• **Activities**:
[1] List the names of all the people who posted a comment in the heartbeat bug thread, giving each name once, in order of first appearance as a comment's author.
[2] Using the heartbeat bug thread, give a short answer to each of these points.
(a) Which bug number does Comment 26 give for the first report of the rebuild error?
(b) According to Comment 29, where were the sed calls meant to be executed?
(c) Which two names does Comment 30 give as instances of "the current linux-ha stuff"?

• **Given text**:
Segment Open
Comment 25 Christoph Galuschka 2013-11-26 09:47:34 EST

David: Thanks

Comment 26 Robert Scheck 2013-11-26 10:24:40 EST

(In reply to David Vossel from comment #24)
> I do not maintain that package, but from what I've gathered there's a
> workaround involving a symlink in the /usr/libexec/heartbeat folder that
> points to a binary in the /usr/lib/heartbeat folder.

I tried to rebuild heartbeat with that symlink for the time being, however
any heartbeat rebuild on RHEL 6.5 fails with "error: 'HA_LIBHBDIR' undeclared 
(first use in this function)" due to cluster-glue-libs-devel-1.0.5-6.el6. It
was first reported via bug #869826.

Comment 27 Lars Ellenberg 2013-11-26 11:02:52 EST

please just fix the heartbeat init script for now.

Something like this
 
sed -i -e 's,\$HA_BIN/heartbeat,$HEARTBEAT,g' heartbeat/init.d/heartbeat.in
sed -i -e $'/^### END INIT INFO/ a\\\n\\\nHEARTBEAT=@libdir@/heartbeat\n\n' heartbeat/init.d/heartbeat.in

[sorry, right now I'm deep in other deep shit ;-)
 or I'd prepare, test and commit upstream this "hotfix" myself]

There is no point using "$HA_BIN" in this init script at all.
Much less so now that variable is in fact provided by an other project
which just happens to be some decendend of something that used to be
part of heartbeat...

Comment 28 Robert Scheck 2013-11-26 11:05:52 EST

As long as heartbeat does not build on RHEL 6 anymore, we are even not able
to ship this workaround, but users have to execute these sed calls themself.

Comment 29 Lars Ellenberg 2013-11-26 11:08:55 EST

uhm, those sed calls where meant to be executed in a heartbeat source checkout ;)
but yes, similar would work to patch the init script in a "live" system.

But you are right, as long as heartbeat does not currently rebuild at all
for your setups, this does not really help much.

Comment 30 Dimitri Maziuk 2013-11-29 14:06:18 EST

(quote Lars Ellenberg from comment #29)
... 
> But you are right, as long as heartbeat does not currently rebuild at all
> for your setups, this does not really help much.

And if rebuilding it is going to take some work, you might consider adding a little more work while you're at it and repackaging it so it doesn't depend on any of the current linux-ha stuff like cluster-glue and resource-agents.
Segment Closed
• **Available data**:
Segment Open
Computed values

DFT-r2SCAN run on Pd2Al5 (space group C2/c) finished: computed band gap E_g = 0.00 eV
DFT-r2SCAN run on Zr3SnO8 (space group P1) finished: electron self-trapping energy = 0.37 eV, separation between the self-trapped electron level and the bottom of the conduction band = 1.51 eV, small electron polaron binding energy on a metal or metalloid site = 0.37 eV
OFR2 run on FeCoGa2 (space group P4/mmm, no. 123) finished: density = 9.17 g/cm³, density of states at the Fermi level = 0.72 per eV per atom
DFT-r2SCAN run on copper germanium telluride (space group Imm2, no. 44) finished: volume = 27.1 Å³ per atom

Q: What does transition-state theory on ωB97M-V//r2SCAN+rVV10 give for the reaction O-H* + Mo(cht)(CO)3 → O-Mo(CO)3(cht·H)* (Mo(cht)(CO)3 = tricarbonyl(cycloheptatriene)molybdenum) at a full inhibitor layer of trimethoxy(propyl)silane (bound by Si(nPr)(OMe)3 + H* → SiC5H13O2* + CH4O; 2.8 per nm²), less one molecule per cell, on non-crystalline SiO2 with 4.1 surface OH groups per square nanometer (surface cell area 1.45 nm², p = 10 Pa) (remark: not checked against measurements; an unconfirmed saddle; one patch of a glass that a learned potential made; the slab has a lower form; with estimated vibrations)?
A: The log10 of the forward rate constant from the adsorbed state (s⁻¹) at 250 °C is -0.9.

- monoclinic MgAu3Zn4 (010) surface [C2/m, no. 12], 3.6 Å film: BEEF-vdW vacuum work function 4.26 eV
- tetragonal CaPbTi2O6 [P4mm, no. 99], neutral Ca antisite on the Ti site (Ca_Ti) (site 2 of 2), 40-atom cell: r²SCAN mean radial displacement of the defect's first coordination shell (positive outward) 0.210 Å, maximum host-atom displacement Δr_max 0.287 Å
- rhombohedral Sn4SbP2 (10-11) surface [R-3m, no. 166], 7.0 Å film: HSE06 vacuum work function 4.58 eV
- wurtz-kesterite Ag2ZnSiS4, substitutional In on the Zn site (In_Zn), 1 in 4: LDA (remark: doubtful: the moment doesn't fit the electron count, so bands are partly filled on this k-mesh) net μ_spin per cell 0.830 μB, max. atomic spin moment m_s 0.328 μB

Q: What does DFT-PBE give for Mg6Al3BS12 (space group Pm)?
A: The energy of formation is -1.2 eV per atom.

Q: What does DFT-PBEsol give for the H(i)[0] defect in tetragonal iridium(IV) oxide (IrO2) (space group P42/mnm, no. 136) ((001)-oriented, in-plane biaxial strain of +0.75%, supercell size 24 atoms)?
A: The largest shift of a host atom is 0.302 Å.

Q: What does DFT-PBE give for the Se(C) defect (site 3 of 3) in monoclinic Hf2CN (space group C2, no. 5) (1/9 substitution)?
A: The density of states within about 0.4 eV of the Fermi level is 0.230 states/eV per atom.

Task: estimate the DFT-r2SCAN result for a tetragonal Ru-Fe-Ni compound RuFe2Ni(110) slab (space group P4/mmm, no. 123) (4.2 Å thick layer) (remark: doubtful: it includes the strain energy of another functional's geometry).
Answer: surface energy 2.1 J/m²

Q: What does DFT-PBE give for the Pb(Ti) defect in orthorhombic hafnium titanium nitride (HfTiN2) (space group Pmmn, no. 59) (1/8 substitution)?
A: The density of states within about 0.4 eV of the Fermi level is 0.357 states/eV per atom.

Task: estimate the DFT-r2SCAN result for trigonal Pt-Au-Sn compound PtAuSn2 (space group P-3m1, no. 164).
Answer: density of states within about 0.2 eV of the Fermi level 0.410 states/eV per atom and mean Fermi velocity 8.158 10⁵ m/s

Task: estimate the MACE-MPA-0 (machine-learned potential) result for a neutral Ge-on-Si antisite in zinc-blende SiGe (space group F-43m) (32-atom cell, Si-rich).
Answer: defect formation energy -0.1 eV

Q: What does PBE+D3(BJ) give for a free-standing 2D crystal of trigonal PtSeTe (space group P3m1, no. 156) (1-layer slab)?
A: The energy of formation is -0.2 eV per atom.

Task: estimate the PBE+D3(BJ) result for a free-standing 2D crystal of 2H-stannic sulfide (5L).
Answer: ionization potential 6.6 eV
In experiments on SnS2 (P-3m1), the ionisation energy is 6.44 eV (single crystal, 300 K, slight surface contamination, possible band bending, XPS).

Q: What does DFT-PBE give for RbK5Cl6 (space group C2/m) (remark: doubtful: it includes the strain energy of another functional's geometry)?
A: The energy of formation is -2.0 eV per atom.

Q: What does DFT-PBEsol give for the Sc(Zr) defect in cubic Zr-Ni-Zn compound ZrNi4Zn (space group F-43m, no. 216) (1/4 substitution)?
A: The lattice constant a is 6.678 Å, the mean distance from the doped site to its 16 nearest neighbours is 2.797 Å and the change in volume per atom is -0.274 %.

Task: estimate the MACE-MPA-0 (machine-learned potential) result for tetragonal Ti-Co-Al compound TiCo2Al2 (space group I4mm, no. 107).
Answer: shear modulus (Hill average) 67.42 GPa, Young's modulus (Hill average) 175.8 GPa, elastic constant C11 233.7 GPa, elastic constant C12 107.0 GPa, elastic constant C13 121.4 GPa and elastic constant C33 181.3 GPa

Task: estimate the DFT-r2SCAN result for the Ga(Ge) defect (site 2 of 4) in orthorhombic Ge2Si3 (space group Imm2, no. 44) (1/12 substitution).
Answer: lattice constant a 3.884 Å, lattice constant b 3.914 Å, lattice constant c 27.75 Å, mean distance from the doped site to its 4 nearest neighbours 2.409 Å and change in volume per atom 0.085 %

Task: estimate the HSE06@PBE result for orthorhombic gallium aluminum arsenide (GaAl5As6) (space group Pmm2, no. 25).
Answer: calculated widest gap near the Fermi level 2.080 eV and calculated gap between filled and empty levels 2.080 eV

Task: estimate the DFT (LDA) result for tetragonal tantalum titanium carbide (Ta2TiC3) (space group I4/mmm, no. 139).
Answer: density of states within about 0.2 eV of the Fermi level 0.313 states/eV per atom

Task: estimate the DFT-r2SCAN result for Al3InN4 (space group P-43m).
Answer: bulk modulus 191 GPa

Simulation summary

According to r²SCAN, rhombohedral Pt$_3$Pd$_5$ (#166) has a phonon resistivity ρ$_{ph}$ perpendicular to c at room temperature of 11.54 μΩ cm, a phonon-limited electrical resistivity ρ$_c$ at room temperature of 11.87 μΩ cm, a dimensionless electron–phonon coupling λ$_{el}$-ph of 0.420 and an electron mean free path λ (300 K) of 5.881 nm.

At the GGA-PBEsol level, tetragonal YRu$_2$P$_2$ (#139) shows a room-temperature resistivity of 17.7 μΩ cm.

At the LDA level, trigonal CaPtWO$_6$ (#149) shows a volume per atom of 12.5 Å³/atom.

At the GGA-PBEsol level, tetragonal K$_2$Cd$_2$F$_4$BrCl (#107) shows a min. optical phonon freq. at Γ (imag. as negative) of 60.79 cm^-1, a relative permittivity ε$_r$ (electronic contribution, averaged over directions) of 2.623, a directionally averaged long-wavelength refractive index of 1.619 and a refractive index difference n$_e$ − n$_o$ of 0.082.

According to HSE06, monoclinic CuPb$_2$As$_3$ (#9) (-1.5% biaxial strain in the (010) plane) has a density of states within about 0.4 eV of the Fermi energy of 0.109 states/eV per atom, a strain energy of 3.997 meV per atom and an average in-plane normal stress (+ tensile, − compressive) of -1.520 GPa.

According to optB88-vdW, Al5P4As (Imm2) has a direction-averaged hole mass m$_h$ (harmonic mean) of 0.446 m₀.

According to RPA@r2SCAN, orthorhombic ZrTiN (#65) has a heat of formation of -1.28 eV per atom.

According to PET-OMAD-S (machine-learned potential), Mg4AsSe2Cl (I4/mmm) has a heat of formation of -1.14 eV per atom.

According to r²SCAN, Ti6WMoC4 (R3m) has a density of states within about 0.4 eV of the Fermi energy of 0.715 states/eV per atom.

At the PET-MAD-S 1.6 (machine-learned potential) level, KCa2InI6 (R3) shows a volume per atom of 43.7 Å³/atom.

According to GGA-PBEsol, tetragonal ordered Cd$_{0.25}$Hg$_{0.75}$S (#121) (remark: without LO-TO splitting) has a maximum zone-center phonon frequency (no LO-TO splitting) of 282 cm^-1.

According to PET-OMat-S (machine-learned potential), cubic RuNiZnGa (#216) has a Voigt–Reuss–Hill shear modulus of 68.90 GPa, a modulus of elasticity (Hill average) of 182.6 GPa, a C11 of 231.9 GPa, a C12 of 144.9 GPa, a C44 of 93.80 GPa and a ν$_{VRH}$ of 0.325.

At the PET-OMat-S (machine-learned potential) level, monoclinic Ca$_4$Au$_2$BiP (#10) shows a min. optical phonon freq. at Γ (imag. as negative) of 34.02 cm^-1.

According to WC, B2 IrAl (#221) has a volume per atom of 13.5 Å³/atom.

At the PBEsol+DMFT level, tetragonal NbZn$_3$Pt$_4$ (#139) shows a largest persistent d-electron local moment in the paramagnet of 0.318 μB, a largest instantaneous d-shell magnetic moment of 1.720 μB and a quasiparticle mass enhancement of 1.119.

At the PBEsol+U level, delafossite ScCuO$_2$ (#166) shows a calculated E$_g$^dir of 2.620 eV. In the lab, it shows an optical gap of 3.88 eV (3-layer polytype, powder, UV-vis absorption spectra).

According to GGA-PBEsol, orthorhombic Rb$_2$PdSSe (#44) has an incompressibility of 32 GPa.

According to TASK, RbLiCaSe2 (I-4m2, no. 119) has an electron effective mass m* of 0.78 m₀.

At the HSE06 level, rhombohedral In$_5$Al$_2$As$_4$P$_3$ (#160) (+6.75% shear strain between [1-100] and [0001]) shows a calculated band gap E$_g$ of 0.98 eV.

At the r²SCAN level, tetragonal TaOsRh$_2$ (#123) shows a heat of formation of -0.46 eV per atom.

At the r²SCAN level, triclinic TaP$_2$ (#2) shows a volume per atom of 15.9 Å³/atom.

At the r²SCAN level, monoclinic Y$_2$ScCu$_2$AgO$_6$ (#5) shows a heat of formation of -2.54 eV per atom.

According to GGA-PBEsol, orthorhombic Nb$_5$Mo (#65) has a volume per atom of 17.1 Å³/atom.

At the r²SCAN level, cubic ordered Na$_{0.5}$K$_{0.5}$In$_{0.5}$Ga$_{0.5}$F$_3$ (#216) (+4.5% shear strain between [001] and [110]) shows a min. optical phonon freq. at Γ (imag. as negative) of 29.50 cm^-1.

According to GGA-PBEsol, tetragonal ordered Mo$_2$Si$_{0.25}$Ge$_{0.75}$ (#89) (remark: without LO-TO splitting) has a maximum zone-center phonon frequency (no LO-TO splitting) of 426 cm^-1.

According to SCAN, Mg4AuIn (I422) has a density of states within about 0.2 eV of the Fermi energy of 0.335 states/eV per atom.

According to HISS, tetragonal Mg$_4$O$_3$S (#121) (at 12 GPa) has a calculated E$_g$^dir of 6.433 eV.

According to LDA, monoclinic LiYCl$_4$ (#12) (-1% uniaxial strain along [010]) has a calculated E$_g$^dir of 3.687 eV.

At the r²SCAN level, In5GaAsPSb4 (Cm) (+0.5% uniaxial strain along [100]) (remark: without LO-TO splitting) shows a maximum zone-center phonon frequency (no LO-TO splitting) of 294 cm^-1.

At the OFR2 level, rhombohedral Pb$_2$CdSnSe$_4$ (#160) shows an electron effective mass m* of 0.14 m₀.

According to CHGNet 0.3.0 (machine-learned potential), rhombohedral Ga$_5$N$_3$As$_2$ (#160) (remark: doubtful: it relaxed to a cell whose proportions differ from the given one's by over 8%) has a min. optical phonon freq. at Γ (imag. as negative) of 34.72 cm^-1.

According to revTPSS, SbScF6 (R-3) (remark: doubtful: it includes the strain energy of another functional's geometry) has a heat of formation of -3.06 eV per atom.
Segment Closed
• **Answers to the problems**:
[1]
Christoph Galuschka
Robert Scheck
Lars Ellenberg
Dimitri Maziuk

[2]
(a) #869826
(b) In a heartbeat source checkout
(c) cluster-glue and resource-agents